The parking problem riddle

According to http://mathworld.wolfram.com/RenyisParkingConstants.html, if $M(n)$ is the expected number of cars of length 1 to fit onto a stripe of length $n$, you have $$ m := \lim_{n\to\infty} \frac{M(n)}{n} \approx 0.7476 \text{.} $$

In other words, the expected density (i.e., the total length of the parked cars divided by the length of the pavement) goes to $0.7476\ldots$ as the pavement length goes to infinity.
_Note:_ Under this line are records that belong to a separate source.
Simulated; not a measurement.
{"formula": "Li2TiF6", "space_group": "P4_2/mnm", "property": "Seebeck coefficient against doping and temperature", "of": {"carriers": "electrons"}, "method": {"name": "Boltzmann equation at a constant relaxation time, on r²SCAN's bands with spin–orbit coupling", "program": "The DFT code and BoltzTraP2 26.3.1", "known_error": "In our only tests with gaps over 1 eV in r²SCAN, on three oxides and TiCoSb, whose gaps reach 2.2 eV, it fell short of all 14 measured coefficients, typically by a third."}, "notes": ["BoltzTraP2 interpolated the bands from 36 k-points that symmetry leaves distinct, and misses further points near the edges by about 2 meV.", "Each mass is that of one parabolic band with as many electrons and the same conductivity or Seebeck coefficient.", "The values without an axis are for grains of all orientations side by side.", "While one sign of carrier conducts, the coefficient depends on how the relaxation time changes with energy, and not on its length. The second set of values has scattering in proportion to the density of states, which in doped crystals missed measurements by more, nearly always falling short, and sometimes had the wrong sign.", "Doping only moves the Fermi level in the static crystal's bands, which is crude at 10²¹ per cm³. Phonon drag and polarons are left out, and whether the crystal can be so doped or so heated isn't calculated.", "The remaining notes are on the crystal's structure and ground state.", "The gap of a halide in r²SCAN is typically 25 to 35% too narrow, by our tests."], "caution": "Some of these results are doubtful; see the notes after them.", "structure": {"cell": {"a": 4.623, "c": 8.876}, "sites": [["Li", "4e", 0, 0, 0.3384], ["Ti", "2a", 0, 0, 0], ["F", "4f", 0.2874, 0.2874, 0], ["F", "8j", 0.3056, 0.3056, 0.3452]], "relaxed_in": "r²SCAN", "starting_structure": "a measured one from the Crystallography Open Database"}, "values": {"net_doping_per_cm3": [1e+18, 1e+19, 1e+20, 1e+21], "seebeck_coefficient_microvolt_per_K": {"300 K": [-870, -671, -473, -275], "600 K": [-927, -729, -530, -332], "900 K": [-945, -746, -548, -349]}, "seebeck_coefficient_with_scattering_by_density_of_states_microvolt_per_K": {"300 K": [-832, -634, -436, -239], "600 K": [-915, -717, -518, -321], "900 K": [-943, -745, -546, -348]}, "seebeck_coefficient_by_axis_microvolt_per_K": {"a": {"300 K": [-887, -688, -490, -291], "600 K": [-940, -742, -544, -345], "900 K": [-955, -757, -558, -359]}, "c": {"300 K": [-848, -650, -451, -253], "600 K": [-905, -706, -508, -309], "900 K": [-925, -726, -528, -329]}}, "conductivity_over_relaxation_time_1e18_per_ohm_m_s": {"300 K": [0.00049, 0.0049, 0.049, 0.46], "600 K": [0.00024, 0.0024, 0.024, 0.23], "900 K": [0.00016, 0.0016, 0.016, 0.16]}, "conductivity_over_relaxation_time_by_axis_1e18_per_ohm_m_s": {"a": {"300 K": [0.00041, 0.0041, 0.041, 0.39], "600 K": [0.00022, 0.0022, 0.022, 0.22], "900 K": [0.00016, 0.0016, 0.016, 0.16]}, "c": {"300 K": [0.00065, 0.0065, 0.065, 0.6], "600 K": [0.00027, 0.0027, 0.026, 0.26], "900 K": [0.00016, 0.0016, 0.016, 0.16]}}, "fermi_level_above_the_conduction_band_bottom_eV": {"300 K": [-0.22, -0.16, -0.1, -0.04], "600 K": [-0.49, -0.37, -0.25, -0.13], "900 K": [-0.77, -0.59, -0.42, -0.23]}, "conductivity_mass_in_electron_masses": {"300 K": [58, 58, 58, 61], "600 K": [120, 120, 120, 120], "900 K": [170, 170, 170, 180]}, "seebeck_mass_in_electron_masses": {"300 K": [18, 18, 18, 18], "600 K": [14, 14, 14, 14], "900 K": [11, 11, 11, 11]}, "highest_power_factor_over_relaxation_time_1e10_W_per_m_K2_s": {"300 K": 3.5, "600 K": 2.5, "900 K": 1.9}, "doping_at_that_power_factor_per_cm3": {"300 K": 1e+21, "600 K": 1e+21, "900 K": 1e+21}, "seebeck_coefficient_at_that_power_factor_microvolt_per_K": {"300 K": -275, "600 K": -332, "900 K": -349}, "gap_of_these_bands_eV": 5.1}, "ground_state": {"method": "r²SCAN", "program": "dft", "energy_above_hull_meV_per_atom": 0, "magnetic_order": "none"}, "notes_on_the_results": {"notes": ["The electrons are so heavy that they may hop rather than move in bands, which the calculation assumes.", "The bands have a gap of 5.10 eV, against a gap of 5.11 eV without spin–orbit coupling.", "Within 0.3 eV of their bottom, the conduction bands have minima at Γ (one valley), at R (2 valleys, 0.03 eV higher), at M (one valley, shared by 2 bands, 0.07 eV higher), at a point near k = (0.33, 0.33, 0) (one valley, 0.12 eV higher) and further off at other points. Here k is in the reciprocal axes of the conventional cell. Valleys with a barrier of under 15 meV between them count as one.", "The highest power factor is sought among the dopings of 10¹⁷ to 10²¹ per cm³ that give the coefficient the carriers' own sign, and leave the Fermi level within 0.5 eV of the gap. At 300, 600 and 900 K it is still rising at one of those limits."]}, "run_times": {"this_property": ["r²SCAN+SOC single point with band energies, 2 runs (18 atoms, 75 k-points): 7 s (bands at 34 k-points) and 10 s (bands at 30 k-points) on 16 vCPUs (AMD EPYC).", "BoltzTraP2, band interpolation and Boltzmann transport (18 atoms, 22 bands, 36 irreducible k-points): 6 s on 4 vCPUs (AMD EPYC).", "BoltzTraP2, band interpolation and search for valleys (18 atoms, 22 bands, 36 irreducible k-points): 2 s on 4 vCPUs (AMD EPYC).", "Together these used 5.1 vCPU-minutes."]}}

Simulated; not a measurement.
{"formula": "ThNBr", "space_group": "P4/nmm", "property": "point defect", "of": {"defect": "O on N's site"}, "method": {"name": "r²SCAN+rVV10 supercell at one k-point, searched from several starting structures in PBEsol, corrected for its size, and set against HSE06's band edges", "program": "VASP 6.6.1, with our DFT code for the band edges and the permittivity, and pydefect 0.10.1 for the correction"}, "notes": ["Charges from +1 to −1 were calculated, in a supercell of 48 atoms whose images lie 11.2 Å apart. There, at one mean-value k-point, away from Γ, VASP relaxed seven defect structures with PBEsol, and then, with r²SCAN+rVV10, the best at each charge that the defect held. A relaxation stops, often at its first step in the second functional, once it is predicted to gain under 4 meV more in the first or 8 meV in the second, and that gain is counted. One that runs out of steps may have up to 50 meV left. The size correction (after Kumagai and Oba) uses a static permittivity of 11 to 25 by axis.", "The remaining notes are on the crystal's structure and ground state.", "The gap in r²SCAN+rVV10 is typically 20 to 30% too narrow, by our tests."], "caution": "Some of these results are doubtful; see the notes after them.", "values": {"host_band_gap_eV": 3.63, "stable_charges": [1, 0], "transition_levels": [{"charges": "+1/0", "above_valence_band_eV": 3.6, "below_conduction_band_eV": 0.02, "kind": "shallow donor"}], "formation_energy_with_fermi_level_at_valence_band_top_eV": {"+1": -3.37, "0": 0.23}, "formation_energy_with_fermi_level_in_mid_gap_eV": -1.56, "growth_for_these_energies": {"favours_the_defect": "most", "chemical_potentials_from_elements_at_0_K_eV": {"O": -6.37, "N": -4.28}, "in_equilibrium_with": ["elemental Th", "solid ThO₂ from the Materials Project", "solid ThOBr₂ from our own calculations"]}}, "structure": {"origin_choice": 2, "cell": {"a": 4.093, "c": 7.585}, "sites": [["Th", "2c", 0.25, 0.25, 0.1514], ["N", "2a", 0.75, 0.25, 0], ["Br", "2c", 0.25, 0.25, 0.6334]], "relaxed_in": "r²SCAN+rVV10", "starting_structure": "a calculated one from the Materials Project"}, "ground_state": {"method": "r²SCAN+rVV10", "program": "our DFT code", "energy_above_hull_meV_per_atom": 0, "magnetic_order": "none"}, "notes_on_the_results": {"notes": ["Aligned by the mean electrostatic potential, HSE06's valence-band top lies 0.43 eV below r²SCAN+rVV10's, and its conduction-band bottom 0.33 eV above r²SCAN+rVV10's, whose gap is 2.87 eV with the supercell's settings. These values leave out spin–orbit coupling, which hardly changes the ground state's gap. Unless it is said below, a deep level stays put while those edges move, so its depth changes by that edge's shift.", "The level (+1/0) is shallow: no deeper state of its electron was found by a search that began in PBEsol, and a hydrogen-like model with a calculated band mass of 0.67 free-electron masses binds it by roughly 0.025 eV.", "At a charge of +1, it has 4 Th at 2.40 Å and 4 N at 2.87 Å, where N had 4 Th at 2.35 Å and 4 N at 2.89 Å.", "Much of the conduction-band bottom lies on Th, whose 5f levels r²SCAN+rVV10 misplaces, so the defect's levels are less sure than usual. At a charge of −1 the extra electrons spread widely from each of the search's usual starting structures that settled in PBEsol, whose conduction band lies too low. So two distorted starting structures were relaxed again at a k-point where that band lies 0.34 eV higher. None gave a settled structure with those electrons localised in the gap. A DX centre isn't ruled out.", "Br₂, N₂ and O₂ are taken as no richer than at 1000 K and 1 bar, and all else is at 0 K. With the Fermi level less than 3.37 eV above the valence-band top its energy is below zero, so it would form until it had pushed the Fermi level back.", "Only the nearest neighbours are listed, so longer bonds may be left out. HSE06 often makes so wide a gap too narrow, by a few tenths of an eV or, in the widest, by over 2 eV, so levels may lie further from one edge or both than is given, and one just inside the true gap may be missed. The edges' error also passes into the formation energies of charged states, and of those with a shallow or localised carrier.", "The remaining notes are on the crystal's structure and ground state.", "The crystal's strongest bonds, judged by their lengths, formed layers before its relaxation, and now form a three-dimensional network."], "on_the_method": {"known_error": "Twenty donors' levels were 0.15 eV from measured ones on average, but the seven deeper than 0.1 eV were 0.4 off and the worst 1.4; formation energies were 0.5 eV off for Schottky and Frenkel pairs, nearly all in halides, and a like calculation of neutral oxygen vacancies was 0.8 eV off."}}, "run_times": {"this_property": ["Our DFT code, r²SCAN single point, 2 runs (6 atoms): 5 s (64 k-points) and 7 s (294 k-points) on 4 vCPUs (AMD EPYC).", "Our DFT code, r²SCAN single point with band energies, 2 runs (6 atoms, 64 k-points): 6 s (bands at 10 k-points) and 8 s (bands at 67 k-points) on 4 vCPUs (AMD EPYC).", "Our DFT code, HSE06 single point with band energies (6 atoms, 64 k-points, bands at 1 k-point): 24 s on 16 vCPUs (AMD EPYC).", "Our DFT code, r²SCAN single point with band energies (6 atoms, 144 k-points, bands at 4 k-points): 8 s on 4 vCPUs (AMD EPYC).", "Our DFT code, r²SCAN DFPT Γ-point phonons, permittivity and Born charges with their ground state (6 atoms, 64 k-points, further k-points of its own for the field's response): 33 s on 4 vCPUs (AMD EPYC).", "pydefect, finite-size charge corrections, 7 runs: 2 to 3 s each on 4 vCPUs (AMD EPYC), summing to 15 s.", "Its runs, timed or not, include those on the perfect crystal, and any on an element, but not those behind its hull of competing phases."]}}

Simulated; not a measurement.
{"formula": "Eu2BN2Br", "space_group": "R-3m", "property": "dielectric response", "method": {"name": "PBEsol+U (U = 8.8 eV on Eu) perturbation theory, at 0 K, in its magnetic order", "program": "dft", "known_error": "In our tests of PBEsol on magnetic insulators, nearly all with a U, the electronic permittivity was typically 17% above the measured one (17 crystals, whose mean errors ran from 5 to 40%), and the static one typically 15% off, mostly too high, and at worst by about 43% (19, many measured at room temperature)."}, "notes": ["The indices and the reflectance, at normal incidence, hold well below the gap and above the vibrations, and the polarisability is by Clausius and Mossotti's relation. A single permittivity is a mean over directions, and the single index and the reflectance follow from the mean electronic permittivity. The principal indices are listed lowest first, and the birefringence is their spread.", "Tensors have x along a and y in the plane of a and b, and a Born tensor is that of the atom at its site's listed position, with a row for each direction of the field.", "The listed frequencies are harmonic, at Γ and transverse, with each degenerate set given once. Stability away from Γ wasn't calculated.", "The remaining notes are on the crystal's structure and ground state.", "r²SCAN can make the volume of a compound of divalent Eu 5% too small.", "r²SCAN puts europium's filled 4f states too high, so the real gap may be much wider than r²SCAN's.", "r²SCAN can choose the wrong magnetic order, or give one to a crystal that really has none."], "caution": "The crystal's structure or ground state is in some doubt; see the notes after the results.", "values": {"static_permittivity": 8.71, "electronic_permittivity": 4.24, "ionic_permittivity": 4.47, "refractive_index": 2.06, "principal_refractive_indices": [2.035, 2.035, 2.109], "birefringence": 0.074, "reflectance_below_the_gap": 0.12, "electronic_polarisability_Å3_per_formula_unit": 15.4, "static_permittivity_tensor": [[9.02, 0, 0], [0, 9.02, 0], [0, 0, 8.09]], "electronic_permittivity_tensor": [[4.14, 0, 0], [0, 4.14, 0], [0, 0, 4.45]], "born_charges_e": [{"site": "Eu", "mean": 2.45, "tensor": [[2.63, 0, 0], [0, 2.63, 0], [0, 0, 2.1]]}, {"site": "B", "mean": 0.95, "tensor": [[-0.25, 0, 0], [0, -0.25, 0], [0, 0, 3.36]]}, {"site": "N", "mean": -2.25, "tensor": [[-1.88, 0, 0], [0, -1.88, 0], [0, 0, -3.0]]}, {"site": "Br", "mean": -1.35, "tensor": [[-1.24, 0, 0], [0, -1.24, 0], [0, 0, -1.56]]}], "infrared_active_frequencies_cm-1": [75, 120, 238, 276, 567, 1728], "permittivity_that_each_adds": [1.55, 0.65, 0.47, 1.6, 0.1, 0.09], "other_optical_frequencies_cm-1": [42, 113, 304, 1035], "highest_polar_longitudinal_frequency_cm-1": 1783}, "structure": {"cell": {"a": 4.025, "c": 26.604}, "sites": [["Eu", "6c", 0, 0, 0.2513], ["B", "3a", 0, 0, 0], ["N", "6c", 0, 0, 0.0505], ["Br", "3b", 0, 0, 0.5]], "relaxed_in": "r²SCAN", "starting_structure": "a calculated one from the Materials Project"}, "ground_state": {"method": "r²SCAN", "program": "dft", "energy_above_hull_meV_per_atom": 0, "magnetic_order": "ferromagnetic", "kind_of_order_is_decided_in_this_method": false}, "notes_on_the_results": {"notes": ["In r²SCAN the gap is under 0.3 eV, so the crystal was relaxed again in PBEsol+U, with a U of 8.8 eV on Eu. These results are for that crystal, and the structure that is given is the one from which it began. The new cell is 0.2% smaller, and its gap on the k-mesh is 2.09 eV.", "Of the 4.47 that the ions add to the mean permittivity, 1.60 comes from the vibration at 276 cm⁻¹ (kinetic energy 59% N, 31% B and 10% Eu), 1.55 from that at 75 cm⁻¹ (81% Br and 18% Eu) and 0.65 from that at 120 cm⁻¹ (80% Br and 20% Eu). The polar vibrations' mean frequency, weighted by what each adds and taken over inverse squares, is 113 cm⁻¹.", "The lowest optical vibration's kinetic energy is 92% Eu, and the highest one's 72% B and 28% N.", "The structure's symmetry forbids piezoelectricity.", "The remaining notes are on the crystal's structure and ground state.", "The magnetic order is undecided, since the lowest states are too close to rank with confidence.", "The gap depends on the order: in r²SCAN and on the same k-points, another state, with opposed spins and no net moment, has a gap that is 0.10 eV wider."]}, "run_times": {"this_property": ["PBEsol+U single point, 2 runs (6 atoms, spin-polarised): 8 s (100 k-points) and 13 s (392 k-points) on 4 vCPUs (Intel Xeon).", "PBEsol+U relaxation (6 atoms, 100 k-points, spin-polarised, 6 steps): 16 s on 4 vCPUs (Intel Xeon).", "PBEsol+U single point with band energies, 3 runs (6 atoms, 392 k-points, spin-polarised): from 15 s (bands at 7 k-points) to 19 s (bands at 50 k-points) on 4 vCPUs (Intel Xeon), summing to 50 s.", "PBEsol+U DFPT Γ-point phonons, permittivity and Born charges with their ground state (6 atoms, 121 k-points, further k-points of its own for the field's response, spin-polarised): 17 s on 16 vCPUs (AMD EPYC).", "Together these used 10 vCPU-minutes."]}}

In your case that leads to an estimate for the expected number $N$ of 3m long cars on a 300m long pavement of $$ \frac{3N}{300} \approx 0.7476 \implies N \approx 74.76 \text{.} $$

A more precise estimate from that page is $$ M(n) \approx mn + m - 1 \text{,} $$ again for the expected number of 1m long cars on a stripe of length $n$. To apply that to your question, one has to use that the expected number $N$ of 3m long cars on a 300m long stripe is the same as the expected number of 1m long cars on a 100m long stripe, which yields $$ N \approx M(100) \approx 74.51 \text{.} $$


Let $f(r)$ be the expected number of cars that will park in an interval of length $r$. By considering what happens when the first car comes along, we should have $$ f(r) = \cases{ 0 & if $r < 1$\cr 1 + \frac{1}{r-1} \int_0^{r-1} ds\; (f(s) + f(r-1-s))\cr \ = 1 + \frac{2}{r-1} \int_0^{r-1} ds \; f(s) & otherwise}$$ So:

If $1 \le r < 2$, $f(r) = 1$.

If $2 \le r < 3$, $f(r) = 1 + \frac{2 (r-2)}{r-1} = 3 - \frac{2}{r-1} $.

etc.

Unfortunately, by the time we get to $6 < r < 7$, the integrals can't be done in closed form.